Noguchi Museum digs deep into stone carving artistry
Photograph by India Blake
By ALex Palmer

Stone sculptures and the process of creating them will be the focus of the Noguchi Museum’s final Artist in Residence Weekend of the season this weekend.

On Saturday and Sunday, master stone carver Ayami Aoyama is scheduled to discuss and demonstrate techniques for splitting stone using basic hand tools. She will delve into the similarities and differences between her own approach to carving and that of the museum’s designer and namesake, the renowned Japanese-American sculptor Isamu Noguchi.

This is the third Artist in Residence Weekend that the Noguchi Museum, located at 9-01 33rd Road, between Vernon Boulevard and 10th Street, in Long Island City, has hosted in as many months. Each has focused on some aspect of Nogushi’s studio practice as an artist and landscape architect, with ceramicist Paul Chaless delving into his studio work in Japan and New York, as well as carpenter and ordained Zen priest Paul Discoe concentrating on Noguchi’s process for building a massive private home.

On Saturday, Aoyama, a stone sculptor now based in New Jersey, will demonstrate traditional Japanese techniques for splitting stone to create original sculptures. The following day, she will lead an artist’s talk on her practice and how it has been influenced by Noguchi himself.

“I was a trained painter in Japan and was going to make a career of that in New York,” she said. But after coming to the United States in 1996 and seeing Noguchi’s work, among other influences, she began to feel pulled to the more elemental experience of stone carving. “I said, ‘That’s it. I have to start at the beginning with stone.’”

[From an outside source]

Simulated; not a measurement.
{"formula": "BaCaGe2", "space_group": "Pnma", "property": "optical response and colour of a metal", "method": {"name": "r²SCAN", "program": "dft", "known_error": "In our tests on 21 metals, its reflectance near 633 nm missed the measured one by 4 percentage points in the median, but by 19 to 28 in copper, TiN and AuAl₂, and in an earlier test by 38 in VN."}, "notes": ["The spectrum is that of independent particles, without local fields or spin–orbit coupling. The free electrons' damping isn't calculated, but taken as 0.1 eV. The transitions between bands are smeared by 0.1 eV, and their lifetimes, which would smooth peaks and dips, are left out.", "A reflectance is a flat surface's at normal incidence, and the colour is that of its mirror reflection in daylight. They and ε are means over polarisations. The film is free-standing and has that mean ε, and the sunlight is AM1.5G. The sphere is far smaller than the wavelength, and a value for a range is a mean over photon energy."], "caution": "Some of these results are doubtful; see the notes after them.", "structure": {"cell": {"a": 9.179, "b": 4.185, "c": 12.158}, "sites": [["Ba", "4c", 0.1173, 0.25, 0.1277], ["Ca", "4c", 0.0072, 0.25, 0.6211], ["Ge", "4c", 0.1837, 0.25, 0.8242], ["Ge", "4c", 0.2229, 0.25, 0.4289]], "relaxed_in": "r²SCAN", "starting_structure": "a calculated one from the Alexandria database"}, "values": {"unscreened_plasma_energy_of_free_electrons_eV": null, "polarisation_of_plasmon_and_onset": "none, as they are those of the mean ε", "lowest_plasmon_eV": null, "interband_onset_eV": null, "reflectance_percent": {"450 nm": 43, "550 nm": 43, "633 nm": 40, "650 nm": 40}, "permittivity_at_633_nm": {"ε1": 13, "ε2": 12}, "interband_ε2": {"0.5 eV": 14, "0.75 eV": 18, "1 eV": 9.9, "1.25 eV": 8.4, "1.5 eV": 6.5, "2 eV": 12, "3 eV": 13, "5 eV": 5.9}, "colour_CIELAB": {"L*": 71, "a*": -2, "b*": -1, "C*": 2}, "sunlight_absorbed_by_an_opaque_piece_percent": 60, "daylight_through_a_10_nm_film_percent": 28, "width_of_hyperbolic_range_eV": 0.0, "absorption_of_a_small_sphere_in_water_um2_per_um3": {"400 to 700 nm": 10, "700 to 1350 nm": 4.5}, "mean_interband_ε2_from_800_to_2500_nm": 12}, "ground_state": {"method": "r²SCAN", "program": "dft", "energy_above_hull_meV_per_atom": 46, "magnetic_order": "none"}, "notes_on_the_results": {"notes": ["In this method it is a semimetal, whose few free carriers depend on how the Fermi level is smeared. Their plasma energy comes out about 1.3 eV (1.2 along a, 1.7 along b and 1.0 along c), which is too rough to count as a value, and the plasmon gets none either.", "Up to 8 eV, the mean ε₂ of the transitions between bands has local peaks of 18 at 0.7 eV and 17 at 2.3 eV. It is already over 1 at 0.3 eV, the lowest energy that is looked at, so no onset is given.", "At 633 nm, by axis, ε is 8.0 + 9.0i along a, 16 + 15i along b and 14 + 12i along c. Depending on the polarisation, it reflects 35% along a, 45% along b and 41% along c, a contrast of 11 points by the unrounded values.", "The absorption of a small sphere of it in water has no strong, clear peak between 0.5 and 5 eV, but rises to 79 μm² per μm³ by 5 eV. The sphere's plasmon needs ε₁ near −3.5 and a small ε₂.", "From 2.73 eV to 3.81 eV, ε₁ is negative for one polarisation and positive for another, and that is the widest of several such stretches. But to count as hyperbolic it has to be larger in size than ε₂ in both, and no such range is 0.05 eV wide. Within that stretch it comes nearest at 3.25 eV, where ε is 6.9 + 17i along a, −5.4 + 14i along b and 5.1 + 13i along c."]}, "run_times": {"this_property": ["r²SCAN single point with independent-particle optics (16 atoms, 144 k-points, 72-point k-mesh for the optics, 263 bands, k·p interpolation between the k-points): 38 s on 16 vCPUs (AMD EPYC)."]}}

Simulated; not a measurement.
{"formula": "La3SbN", "space_group": "P4/mbm", "property": "plasma frequency and Fermi velocity", "method": {"name": "r²SCAN+rVV10", "program": "The DFT code and BoltzTraP2 26.3.1", "known_error": "In our tests on 28 metals, its plasma frequencies missed the measured ones by 13% in the median and were mostly too high, most of all in the magnets Fe and FeSn, at 1.7 and 2.6 times the measured."}, "notes": ["BoltzTraP2 interpolated the bands from 1300 irreducible k-points. The sums over the Fermi surface are at 300 K, without spin–orbit coupling. The plasma frequency is Drude's, unscreened. All electrons are taken to have one mean free path λ, which isn't calculated. Correlations that make electrons heavier are left out."], "structure": {"cell": {"a": 7.138, "c": 5.081}, "sites": [["La", "2a", 0, 0, 0], ["La", "4h", 0.2316, 0.7316, 0.5], ["Sb", "2d", 0, 0.5, 0], ["N", "2b", 0, 0, 0.5]], "relaxed_in": "r²SCAN+rVV10", "starting_structure": "a calculated one from the Alexandria database"}, "values": {"plasma_frequency_eV": 3.99, "rms_fermi_velocity_1e5_m_per_s": 4.83, "resistivity_times_mean_free_path_1e-16_ohm_m2": 15.7, "lowest_plasma_frequency_eV": 3.6, "highest_plasma_frequency_eV": 4.68, "resistivity_times_mean_free_path_along_best_axis_1e-16_ohm_m2": 11.6, "resistivity_times_mean_free_path_along_worst_axis_1e-16_ohm_m2": 19.1}, "ground_state": {"method": "r²SCAN+rVV10", "program": "dft", "energy_above_hull_meV_per_atom": 32, "magnetic_order": "none"}, "notes_on_the_results": {"notes": ["The plasma frequency is 3.60 eV in the ab plane and 4.68 along c, with a root mean square of 3.99. On their own k-mesh, these sums have 0.68 states per eV and atom at the Fermi level.", "The resistivity times λ is 19.1 × 10⁻¹⁶ Ω m² in the ab plane and 11.6 along c, with a harmonic mean of 15.7.", "The remaining notes are on the crystal's structure and ground state.", "Another structure of this formula, one from OQMD in space group P6_3/mmc, lies 12 meV per atom below the crystal."]}, "run_times": {"this_property": ["r²SCAN+rVV10 single point with band energies, 9 runs (10 atoms, 160 k-points): from 9 s (bands at 42 k-points) to 51 s (bands at 1,300 k-points) on 16 vCPUs (AMD EPYC), summing to 3.2 min.", "BoltzTraP2, band interpolation and Boltzmann transport, 5 runs (10 atoms, 8 bands): from 3 s (42 irreducible k-points) to 12 s (1,300 irreducible k-points) on 4 vCPUs (AMD EPYC), summing to 28 s.", "Together these used 54 vCPU-minutes."]}}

Each of the talks relates to the museum’s current exhibition, “Hammer Chisel, Drill: Noguchi’s Studio Practice,” which explores Noguchi’s sculpting process. The show includes photos, film footage and the actual hand and industrial tools he used. The combination of talks and demonstrations are a shared program between the museum’s educational and curatorial departments.

“It was conceived as a way to show how the tools featured in the cases of the show are used in real life,” says Matthew Kirsch, associate curator for the Noguchi Museum. “There’s a huge disconnect between seeing the tools and the finished product, and it’s a valuable experience to see the artist respond to materials in real time.”

In her talk, Aoyama expects to discuss how tools for stonework have developed over the decades since Noguchi was working and how this impacts the art and technique itself with “less carving but more finishing,” as she describes it. Additionally, she plans to describe how she has used various tools over her own career trajectory from experiences working under other sculptors to setting up her own studio in New Jersey.

Aoyama will also explore Noguchi’s specific techniques and instruments, their cultural influences and their significance for other artists.

“Noguchi had his own ideas that utilized traditional senses of technique, but technique that’s in his own voice,” she says. “The approach he uses may be from Japan, but how he uses it is totally unique, with a particular richness.”